Works from these years were primarily acquired by a few Milanese collectors among whom was Gianni Mattioli. His collection has been promised on long-term loan to the Pinacoteca di Brera in Milan. However, due to unforeseen delays in the rehabilitation of the Palazzo Citterio, the historic palace where the museum’s magnificent 20th-century collections will be housed, the opening of what is known as Brera Modern is now scheduled for 2020. That “fortunate incident” has made possible this extraordinary exhibition at CIMA, offering the American and international public a preview of what will be on display in Milan in two years.

Italian Modern Art conquering the scene

In the past few years New York signalled a growing interest for Italian modern and contemporary art. This emerged in several occasions including the opening of CIMA in 2014, the Alberto Burri retrospective at the Guggenheim Museum in 2015, and th opening of Magazzino Italian Art in 2017. We asked Laura Mattioli to help us understand this phenomenon.

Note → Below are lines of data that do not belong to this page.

Relaxed structures: Ga2SSeTe

In Ga2SSeTe, one Se atom in 6 was replaced by O, Cl or Bi. All runs used one cell of 30 atoms, in which the atoms and the lattice relaxed.

Ga2SSeTe (Cm), relaxed in r2SCAN+D3(BJ)-ATM+SOC (our DFT code):
{"group": "Cm", "cell": {"a": 12.767, "b": 3.913, "c": 5.718, "beta": 114.15}, "sites": [["Ga", "2a", 0.1658, 0, 0.1397], ["Ga", "2a", 0.3437, 0.5, 0.8505], ["S", "2a", 0.3349, 0, 0.0827], ["Se", "2a", 0.0026, 0, 0.748], ["Te", "2a", 0.153, 0.5, 0.4291]]}

Ga2SSeTe (Cm), relaxed in HSE12s (our DFT code):
{"group": "Cm", "cell": {"a": 12.804, "b": 3.932, "c": 5.809, "beta": 113.65}, "sites": [["Ga", "2a", 0.1657, 0, 0.1428], ["Ga", "2a", 0.3428, 0.5, 0.8481], ["S", "2a", 0.3311, 0, 0.0711], ["Se", "2a", 0.0048, 0, 0.7586], ["Te", "2a", 0.1556, 0.5, 0.4294]]}

Ga2SSeTe (Cm), relaxed in LDA (SIESTA):
{"group": "Cm", "cell": {"a": 12.635, "b": 3.888, "c": 5.607, "beta": 114.21}, "sites": [["Ga", "2a", 0.1667, 0, 0.1395], ["Ga", "2a", 0.3432, 0.5, 0.8495], ["S", "2a", 0.3414, 0, 0.098], ["Se", "2a", 0.0021, 0, 0.7326], ["Te", "2a", 0.1466, 0.5, 0.4303]]}

O substituting for Se in Ga2SSeTe (Cm), 1 in 6, relaxed in r2SCAN (our DFT code):
30
Lattice="3.9522 -5.8843 5.3224 -3.9522 -5.8843 -5.3224 4.742 0 -10.6077" pbc="T T T"
Ga 2.929 -7.864 -11.386
Ga 2.929 -3.905 -11.386
Ga 0.042 -5.884 -9.753
Se 4.075 -7.913 -9.328
Se 4.075 -3.856 -9.328
Te 1.467 -9.81 -7.515
Te 1.471 -5.884 -7.534
Te 1.467 -1.959 -7.515
Ga 0.611 -7.834 -6.013
Ga 7.139 -5.884 -5.991
Ga 0.611 -3.935 -6.013
S 4.616 -9.796 -5.652
S 4.616 -1.973 -5.652
S 4.848 -5.884 -5.575
Ga -2.541 -5.884 -4.598
O 8.325 -5.884 -4.637
Ga 4.033 -7.832 -4.43
Ga 4.033 -3.937 -4.43
Se 1.753 -7.802 -3.956
Se 1.753 -3.967 -3.956
Te -0.914 -9.782 -2.295
Te -1.149 -5.884 -2.349
Te -0.914 -1.986 -2.295
Ga 4.542 -5.884 -0.705
S 2.262 -9.794 -0.396
S 2.241 -5.884 -0.413
S 2.262 -1.974 -0.396
Ga 1.614 -7.839 0.806
Ga 1.614 -3.929 0.806
Se 5.664 -5.884 1.37

O substituting for Se in Ga2SSeTe (Cm), 1 in 6, relaxed in PBEsol (our DFT code):
30
Lattice="3.9207 -5.8368 5.2466 -3.9207 -5.8368 -5.2466 4.659 0 -10.423" pbc="T T T"
Ga 2.868 -7.803 -11.189
Ga 2.868 -3.871 -11.189
Ga 0.014 -5.837 -9.595
Se 3.971 -7.845 -9.104
Se 3.971 -3.828 -9.104
Te 1.489 -9.732 -7.4
Te 1.503 -5.837 -7.423
Te 1.489 -1.942 -7.4
Ga 0.586 -7.767 -5.914
Ga 7.045 -5.837 -5.871
Ga 0.586 -3.906 -5.914
S 4.515 -9.716 -5.602
S 4.515 -1.958 -5.602
S 4.746 -5.837 -5.532
Ga -2.525 -5.837 -4.519
O 8.185 -5.837 -4.468
Ga 3.969 -7.767 -4.346
Ga 3.969 -3.906 -4.346
Se 1.69 -7.735 -3.832
Se 1.69 -3.938 -3.832
Te -0.834 -9.7 -2.276
Te -1.063 -5.837 -2.324
Te -0.834 -1.973 -2.276
Ga 4.479 -5.837 -0.678
S 2.176 -5.837 -0.452
S 2.203 -9.714 -0.437
S 2.203 -1.959 -0.437
Ga 1.592 -7.775 0.805
Ga 1.592 -3.898 0.805
Se 5.572 -5.837 1.419

O substituting for Se in Ga2SSeTe (Cm), 1 in 6, relaxed in r2SCAN+D3(BJ)-ATM+SOC (our DFT code):
30
Lattice="3.9411 -5.8558 5.2547 -3.9411 -5.8558 -5.2547 4.7152 0 -10.4627" pbc="T T T"
Ga 2.914 -7.828 -11.219
Ga 2.914 -3.884 -11.219
Ga 0.032 -5.856 -9.636
Se 4.052 -7.876 -9.161
Se 4.052 -3.835 -9.161
Te 1.473 -9.764 -7.423
Te 1.48 -5.856 -7.438
Te 1.473 -1.947 -7.423
Ga 0.601 -7.796 -5.929
Ga 7.101 -5.856 -5.894
Ga 0.601 -3.916 -5.929
S 4.587 -9.749 -5.608
S 4.587 -1.963 -5.608
S 4.807 -5.856 -5.535
Ga -2.542 -5.856 -4.533
O 8.274 -5.856 -4.529
Ga 4.006 -7.794 -4.381
Ga 4.006 -3.917 -4.381
Se 1.738 -7.765 -3.872
Se 1.738 -3.947 -3.872
Te -0.891 -9.736 -2.267
Te -1.119 -5.856 -2.316
Te -0.891 -1.975 -2.267
Ga 4.521 -5.856 -0.687
S 2.243 -9.75 -0.415
S 2.221 -5.856 -0.436
S 2.243 -1.962 -0.415
Ga 1.606 -7.802 0.791
Ga 1.606 -3.91 0.791
Se 5.642 -5.856 1.385

O substituting for Se in Ga2SSeTe (Cm), 1 in 6, relaxed in HSE12s (our DFT code):
30
Lattice="3.9526 -5.8878 5.3571 -3.9526 -5.8878 -5.3571 4.7255 0 -10.6642" pbc="T T T"
Ga 2.914 -7.866 -11.462
Ga 2.914 -3.91 -11.462
Ga 0.032 -5.888 -9.804
Se 4.052 -7.909 -9.403
Se 4.052 -3.867 -9.403
Te 1.447 -9.812 -7.554
Te 1.448 -5.888 -7.577
Te 1.447 -1.963 -7.554
Ga 0.61 -7.837 -6.05
Ga 0.61 -3.938 -6.05
Ga 7.131 -5.888 -6.024
S 4.61 -9.803 -5.652
S 4.61 -1.973 -5.652
S 4.851 -5.888 -5.563
O 8.333 -5.888 -4.705
Ga -2.535 -5.888 -4.634
Ga 4.028 -7.838 -4.444
Ga 4.028 -3.938 -4.444
Se 1.745 -7.803 -3.992
Se 1.745 -3.973 -3.992
Te -1.167 -5.888 -2.371
Te -0.933 -9.789 -2.313
Te -0.933 -1.987 -2.313
Ga 4.543 -5.888 -0.709
S 2.27 -9.798 -0.369
S 2.25 -5.888 -0.385
S 2.27 -1.977 -0.369
Ga 1.611 -7.843 0.815
Ga 1.611 -3.933 0.815
Se 5.652 -5.888 1.368

O substituting for Se in Ga2SSeTe (Cm), 1 in 6, relaxed in HSE06 (our DFT code):
30
Lattice="3.959 -5.8953 5.3642 -3.959 -5.8953 -5.3642 4.7347 0 -10.6794" pbc="T T T"
Ga 2.922 -7.876 -11.476
Ga 2.922 -3.915 -11.476
Ga 0.032 -5.895 -9.817
Se 4.059 -7.918 -9.411
Se 4.059 -3.872 -9.411
Te 1.454 -9.825 -7.567
Te 1.453 -5.895 -7.589
Te 1.454 -1.966 -7.567
Ga 0.611 -7.848 -6.06
Ga 0.611 -3.943 -6.06
Ga 7.144 -5.895 -6.033
S 4.617 -9.815 -5.668
S 4.617 -1.975 -5.668
S 4.857 -5.895 -5.581
O 8.339 -5.895 -4.692
Ga -2.54 -5.895 -4.635
Ga 4.035 -7.848 -4.451
Ga 4.035 -3.943 -4.451
Se 1.747 -7.813 -3.998
Se 1.747 -3.978 -3.998
Te -1.161 -5.895 -2.374
Te -0.928 -9.801 -2.315
Te -0.928 -1.99 -2.315
Ga 4.551 -5.895 -0.711
S 2.27 -9.81 -0.375
S 2.251 -5.895 -0.39
S 2.27 -1.98 -0.375
Ga 1.614 -7.853 0.82
Ga 1.614 -3.938 0.82
Se 5.661 -5.895 1.37

Cl substituting for Se in Ga2SSeTe (Cm), 1 in 6, relaxed in r2SCAN (our DFT code):
30
Lattice="4.0075 -6.0152 5.3236 -4.0075 -6.0152 -5.3236 4.7297 0 -10.5518" pbc="T T T"
Ga 2.915 -8.035 -11.264
Ga 2.915 -3.996 -11.264
S 0.635 -8.015 -10.933
S 0.635 -4.015 -10.933
Ga -0.004 -6.015 -9.757
Se 4.112 -8.089 -9.233
Se 4.112 -3.941 -9.233
Te 1.421 -10.041 -7.519
Te 1.418 -6.015 -7.52
Te 1.421 -1.99 -7.519
Ga 6.823 -6.015 -6.22
Ga 0.619 -8.031 -6.03
Ga 0.619 -3.999 -6.03
S 4.667 -6.015 -5.543
Ga -2.151 -6.015 -4.624
Ga 3.999 -8.062 -4.42
Ga 3.999 -3.968 -4.42
Cl 8.234 -6.015 -4.279
Se 1.708 -8.002 -3.942
Se 1.708 -4.028 -3.942
Te -0.963 -9.994 -2.272
Te -0.963 -2.037 -2.272
Te -1.038 -6.015 -2.213
Ga 4.585 -6.015 -0.693
S 2.32 -9.981 -0.395
S 2.289 -6.015 -0.382
S 2.32 -2.05 -0.395
Ga 1.662 -8.004 0.756
Ga 1.662 -4.027 0.756
Se 5.719 -6.015 1.375

Cl substituting for Se in Ga2SSeTe (Cm), 1 in 6, relaxed in PBEsol (our DFT code):
30
Lattice="3.969 -5.9691 5.2423 -3.969 -5.9691 -5.2423 4.6376 0 -10.3555" pbc="T T T"
Ga 2.84 -7.978 -11.066
Ga 2.84 -3.96 -11.066
Ga -0.032 -5.969 -9.58
Se 3.998 -8.033 -9.006
Se 3.998 -3.905 -9.006
Te 1.445 -9.963 -7.388
Te 1.468 -5.969 -7.401
Te 1.445 -1.975 -7.388
Ga 6.718 -5.969 -6.113
Ga 0.599 -7.96 -5.921
Ga 0.599 -3.979 -5.921
S 4.525 -9.953 -5.549
S 4.544 -5.969 -5.474
S 4.525 -1.985 -5.549
Ga -2.137 -5.969 -4.546
Ga 3.923 -8.002 -4.32
Ga 3.923 -3.937 -4.32
Cl 8.096 -5.969 -4.142
Se 1.631 -7.935 -3.801
Se 1.631 -4.003 -3.801
Te -0.874 -9.911 -2.257
Te -0.874 -2.027 -2.257
Te -0.948 -5.969 -2.184
Ga 4.52 -5.969 -0.66
S 2.256 -9.916 -0.446
S 2.219 -5.969 -0.421
S 2.256 -2.023 -0.446
Ga 1.637 -7.948 0.754
Ga 1.637 -3.99 0.754
Se 5.614 -5.969 1.435

Cl substituting for Se in Ga2SSeTe (Cm), 1 in 6, relaxed in r2SCAN+D3(BJ)-ATM+SOC (our DFT code):
30
Lattice="3.9913 -5.9884 5.2484 -3.9913 -5.9884 -5.2484 4.7048 0 -10.3984" pbc="T T T"
Ga 2.9 -7.998 -11.093
Ga 2.9 -3.978 -11.093
Ga -0.012 -5.988 -9.627
Se 4.091 -8.051 -9.061
Se 4.091 -3.926 -9.061
Te 1.435 -9.998 -7.417
Te 1.429 -5.988 -7.414
Te 1.435 -1.979 -7.417
Ga 6.791 -5.988 -6.121
Ga 0.611 -7.998 -5.938
Ga 0.611 -3.979 -5.938
S 4.61 -9.986 -5.56
S 4.61 -1.99 -5.56
S 4.623 -5.988 -5.496
Ga -2.155 -5.988 -4.572
Ga 3.972 -8.026 -4.365
Ga 3.972 -3.95 -4.365
Cl 8.182 -5.988 -4.17
Se 1.693 -7.968 -3.85
Se 1.693 -4.009 -3.85
Te -0.934 -9.95 -2.239
Te -1.012 -5.988 -2.184
Te -0.934 -2.027 -2.239
Ga 4.563 -5.988 -0.677
S 2.297 -9.93 -0.42
S 2.268 -5.988 -0.406
S 2.297 -2.047 -0.42
Ga 1.652 -7.966 0.741
Ga 1.652 -4.011 0.741
Se 5.69 -5.988 1.391

Cl substituting for Se in Ga2SSeTe (Cm), 1 in 6, relaxed in HSE06 (our DFT code) (doubtful: this method may have relaxed the cell to another structure than the given one):
30
Lattice="4.0304 -6.0005 5.3899 -4.0304 -6.0005 -5.3899 4.7375 0 -10.6687" pbc="T T T"
Ga 2.951 -7.993 -11.376
Ga 2.951 -4.008 -11.376
S 0.657 -7.998 -11.004
S 0.657 -4.003 -11.004
Ga -0.017 -6 -9.821
Se 4.145 -8.064 -9.341
Se 4.145 -3.936 -9.341
Te 1.469 -10.035 -7.642
Te 1.368 -6 -7.578
Te 1.469 -1.966 -7.642
Ga 6.806 -6 -6.248
Ga 0.619 -8.072 -6.116
Ga 0.619 -3.929 -6.116
S 4.623 -6 -5.617
Ga -2.21 -6 -4.76
Ga 4.006 -8.035 -4.428
Ga 4.006 -3.966 -4.428
Cl 8.093 -6 -4.334
Se 1.708 -8.002 -4.021
Se 1.708 -3.999 -4.021
Te -1.005 -9.983 -2.276
Te -1.005 -2.018 -2.276
Te -1.086 -6 -2.237
Ga 4.633 -6 -0.727
S 2.367 -9.802 -0.434
S 2.339 -6 -0.371
S 2.367 -2.199 -0.434
Ga 1.693 -7.954 0.792
Ga 1.693 -4.047 0.792
Se 5.74 -6 1.354

Bi substituting for Se in Ga2SSeTe (Cm), 1 in 6, relaxed in r2SCAN (our DFT code):
30
Lattice="4.1097 -5.8605 5.3451 -4.1097 -5.8605 -5.3451 4.8292 0 -10.5794" pbc="T T T"
Bi -0.046 -5.861 -14.225
Ga 3.042 -7.82 -11.35
Ga 3.042 -3.901 -11.35
S 0.724 -7.816 -11.019
S 0.724 -3.905 -11.019
Ga -0.011 -5.861 -9.839
Se 4.245 -7.967 -9.299
Se 4.245 -3.754 -9.299
Te 1.352 -9.772 -7.624
Te 1.425 -5.861 -7.617
Te 1.352 -1.949 -7.624
Ga 0.594 -7.803 -6.071
Ga 0.594 -3.918 -6.071
Ga 6.995 -5.861 -5.926
S 4.653 -5.861 -5.783
S -1.682 -7.809 -5.738
S -1.682 -3.912 -5.738
Ga 4.05 -7.792 -4.534
Ga -2.367 -5.861 -4.485
Ga 4.05 -3.929 -4.534
Se 1.771 -7.859 -4.032
Se 1.771 -3.862 -4.032
Te -1.031 -9.811 -2.278
Te -1.031 -1.91 -2.278
Te -0.865 -5.861 -2.224
Ga 4.699 -5.861 -0.702
S 2.396 -5.861 -0.373
Ga 1.727 -7.839 0.806
Ga 1.727 -3.882 0.806
Se 5.916 -5.861 1.318

Bi substituting for Se in Ga2SSeTe (Cm), 1 in 6, relaxed in PBEsol (our DFT code):
30
Lattice="4.0779 -5.809 5.2524 -4.0779 -5.809 -5.2524 4.7446 0 -10.3596" pbc="T T T"
Bi -0.111 -5.809 -13.868
Ga 2.972 -7.76 -11.112
Ga 2.972 -3.858 -11.112
Ga -0.042 -5.809 -9.65
Se 4.146 -8.017 -9.044
Se 4.146 -3.601 -9.044
Te 1.364 -9.688 -7.482
Te 1.485 -5.809 -7.496
Te 1.364 -1.93 -7.482
Ga 0.571 -7.715 -5.95
Ga 0.571 -3.903 -5.95
Ga 6.892 -5.809 -5.782
S -1.71 -7.727 -5.692
S 4.551 -5.809 -5.725
S -1.71 -3.891 -5.692
S 4.728 -9.679 -5.619
S 4.728 -1.939 -5.619
Ga 3.979 -7.719 -4.444
Ga -2.344 -5.809 -4.39
Ga 3.979 -3.899 -4.444
Se 1.703 -7.795 -3.883
Se 1.703 -3.823 -3.883
Te -0.952 -9.732 -2.253
Te -0.952 -1.886 -2.253
Te -0.779 -5.809 -2.174
Ga 4.637 -5.809 -0.647
S 2.321 -5.809 -0.417
Ga 1.707 -7.777 0.793
Ga 1.707 -3.841 0.793
Se 5.827 -5.809 1.392

Bi substituting for Se in Ga2SSeTe (Cm), 1 in 6, relaxed in r2SCAN+D3(BJ)-ATM+SOC (our DFT code):
30
Lattice="4.088 -5.8361 5.2748 -4.088 -5.8361 -5.2748 4.8113 0 -10.4461" pbc="T T T"
Bi -0.037 -5.836 -14.012
Ga 3.026 -7.79 -11.201
Ga 3.026 -3.883 -11.201
S 0.71 -7.787 -10.897
S 0.71 -3.885 -10.897
Ga -0.011 -5.836 -9.71
Se 4.23 -7.934 -9.156
Se 4.23 -3.738 -9.156
Te 1.377 -9.731 -7.522
Te 1.453 -5.836 -7.519
Te 1.377 -1.941 -7.522
Ga 0.597 -7.769 -5.983
Ga 0.597 -3.903 -5.983
Ga 6.949 -5.836 -5.857
S -1.681 -7.78 -5.712
S 4.612 -5.836 -5.732
S -1.681 -3.892 -5.712
Ga 4.027 -7.759 -4.473
Ga -2.352 -5.836 -4.459
Ga 4.027 -3.913 -4.473
Se 1.757 -7.824 -3.938
Se 1.757 -3.849 -3.938
Te -1.005 -9.771 -2.255
Te -1.005 -1.902 -2.255
Te -0.851 -5.836 -2.2
Ga 4.681 -5.836 -0.681
S 2.377 -5.836 -0.406
Ga 1.716 -7.806 0.776
Ga 1.716 -3.867 0.776
Se 5.884 -5.836 1.343

Bi substituting for Se in Ga2SSeTe (Cm), 1 in 6, relaxed in HSE06 (our DFT code):
30
Lattice="4.1192 -5.8628 5.3891 -4.1192 -5.8628 -5.3891 4.8185 0 -10.6496" pbc="T T T"
Ga 3.036 -7.826 -11.429
Ga 3.036 -3.9 -11.429
S 0.72 -7.818 -11.079
S 0.72 -3.907 -11.079
Ga -0.023 -5.863 -9.909
Se 4.23 -7.994 -9.376
Se 4.23 -3.731 -9.376
Te 1.335 -9.779 -7.687
Te 1.409 -5.863 -7.678
Te 1.335 -1.947 -7.687
Ga 0.593 -7.806 -6.125
Ga 0.593 -3.919 -6.125
Ga 6.999 -5.863 -5.966
S -1.682 -7.809 -5.756
S 4.656 -5.863 -5.799
S -1.682 -3.916 -5.756
Ga 4.047 -7.796 -4.56
Ga 4.047 -3.929 -4.56
Ga -2.371 -5.863 -4.505
Se 1.761 -7.863 -4.079
Se 1.761 -3.863 -4.079
Bi 8.163 -5.863 -3.565
Te -1.043 -9.814 -2.3
Te -1.043 -1.912 -2.3
Te -0.872 -5.863 -2.235
Ga 4.702 -5.863 -0.712
S 2.399 -5.863 -0.348
Ga 1.728 -7.844 0.823
Ga 1.728 -3.882 0.823
Se 5.914 -5.863 1.313

Bi substituting for Se in Ga2SSeTe (Cm), 1 in 6, relaxed in LDA (SIESTA):
30
Lattice="4.0574 -5.7963 5.1655 -4.0574 -5.7963 -5.1655 4.7461 0 -10.2072" pbc="T T T"
Bi -0.067 -5.796 -13.635
Ga 2.959 -7.739 -10.947
Ga 2.959 -3.854 -10.947
Ga -0.025 -5.796 -9.494
Se 4.146 -7.972 -8.868
Se -2.309 -5.796 -8.898
Se 4.146 -3.621 -8.868
Te 1.536 -5.796 -7.375
Te 1.408 -9.667 -7.348
Te 1.408 -1.926 -7.348
Ga 0.57 -7.693 -5.847
Ga 0.57 -3.9 -5.847
S 4.527 -5.796 -5.685
Ga 6.869 -5.796 -5.706
S 4.69 -9.655 -5.579
S 4.69 -1.937 -5.579
Ga 3.978 -7.696 -4.372
Ga -2.328 -5.796 -4.355
Ga 3.978 -3.897 -4.372
Se 1.699 -7.775 -3.763
Se 1.699 -3.817 -3.763
Te -0.915 -9.707 -2.216
Te -0.757 -5.796 -2.15
Te -0.915 -1.885 -2.216
Ga 4.616 -5.796 -0.622
S 2.337 -9.676 -0.509
S 2.297 -5.796 -0.478
S 2.337 -1.916 -0.509
Ga 1.707 -7.759 0.758
Ga 1.707 -3.834 0.758
Relaxed structures: P4/mbm Ta3B2(100) on P63/mmc LaSeF(10-10)

5 cells of Ta3B2(100) on 3 of LaSeF(10-10), with [01-2] along [1-21-3]; the film is strained by +3.4% and −1.2% in the plane and −0.4% along its normal. The learned potential PET-MAD placed the film on the substrate, for up to three pairs of terminations. DFT then relaxed up to 6 Å on each side of the interface, with the rest of the substrate held and the rest of the film rigid, and the same atoms of each slab alone.

The interface (40 B, 30 F, 30 La, 30 Se and 60 Ta atoms), relaxed in r2SCAN+rVV10:
190
Lattice="4.2054 8.193 0 -8.4107 8.193 0 0 0 44.8" pbc="T T F"
F 0 2.047 6.624
F -4.205 10.24 6.624
F 0 10.24 6.624
La -2.103 2.048 7.835
La -6.308 10.241 7.835
La -2.103 10.241 7.835
Se -4.205 4.127 8.991
Se 0.001 4.127 8.991
Se -4.205 8.161 8.992
Se 0 8.161 8.992
Se -4.205 12.32 8.991
Se -4.205 16.354 8.992
F -2.101 2.046 10.194
La -2.103 6.142 10.185
La 2.102 6.142 10.185
F -6.307 10.239 10.194
F -2.101 10.239 10.194
La -2.103 14.335 10.185
La 0.001 2.049 11.402
F -4.204 6.142 11.427
F 0.001 6.142 11.427
La -4.204 10.242 11.402
La 0.002 10.242 11.402
F -4.204 14.335 11.427
Se -2.106 4.101 12.626
Se 2.099 4.101 12.626
Se -6.312 8.185 12.625
Se -2.106 8.185 12.625
Se 2.099 8.185 12.625
Se -2.106 12.294 12.626
F 0 2.048 13.84
La -4.205 6.145 13.84
La 0 6.145 13.84
F -4.205 10.241 13.84
F 0 10.241 13.84
La -4.205 14.338 13.84
La -2.103 2.048 15.054
F -6.308 6.145 15.054
F -2.103 6.145 15.054
F 2.103 6.145 15.054
La -6.308 10.241 15.054
La -2.103 10.241 15.054
Se 0 0 16.268
Se -4.205 4.096 16.268
Se 0 4.096 16.268
Se -4.205 8.193 16.268
Se 0 8.193 16.268
Se -4.205 12.289 16.268
F -2.103 2.048 17.482
La -6.308 6.145 17.482
La -2.103 6.145 17.482
La 2.103 6.145 17.482
F -6.308 10.241 17.482
F -2.103 10.241 17.482
La 0 2.048 18.696
F -4.205 6.145 18.696
F 0 6.145 18.696
La -4.205 10.241 18.696
La 0 10.241 18.696
F -4.205 14.338 18.696
Se -2.059 4.06 19.916
Se 2.077 4.081 19.861
Se -6.375 8.22 19.938
Se -2.076 8.221 19.895
Se -2.108 12.299 19.889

“First of all,” she replied, “unlike archaeological objects and artworks from earlier centuries, Italian  post-war artworks can circulate freely on the international market without risking being declared ’national heritage‘ by law, which would force them within the Italian territory with heavy bureaucratic constraints. Secondly, the works of the most important American, German, or English artists are now rare and extremely costly; only a limited group of particularly wealthy collectors can afford them. The prices of Italian artists already historicized, which are therefore a safe investment, are instead far more accessible. Thirdly, post-war Italian art has almost always had a strong and explicitly political and social character, linked to the complexities of our country, somewhere on the border between NATO and the USSR. This political commitment, I believe, is conidered of particular interest in America today,” Mattioli concluded. 

CIMA’s educational mission 

Another major aspect of CIMA’a activity is their educational focus. Each year, CIMA awards fellowships to young scholars pursuing the pre-doctoral and post-doctoral study of 20th-century Italian art who wish to incorporate the annual exhibitions in their work and act as docents for guided exhibition tours. The program has already expanded from two to five fellows. In addition, the center offers a variety of educational programs including lectures, readings, tours, artist-led drawing nights, family programs, screenings, and performances. “CIMA is trying to grow,” sais Mattioli. “The programs with middle school children were those who gave us the greatest satisfaction last year. We try to differentiate our programs for different audiences, not just for specialists. It is a big commitment and an integral part of our mission.”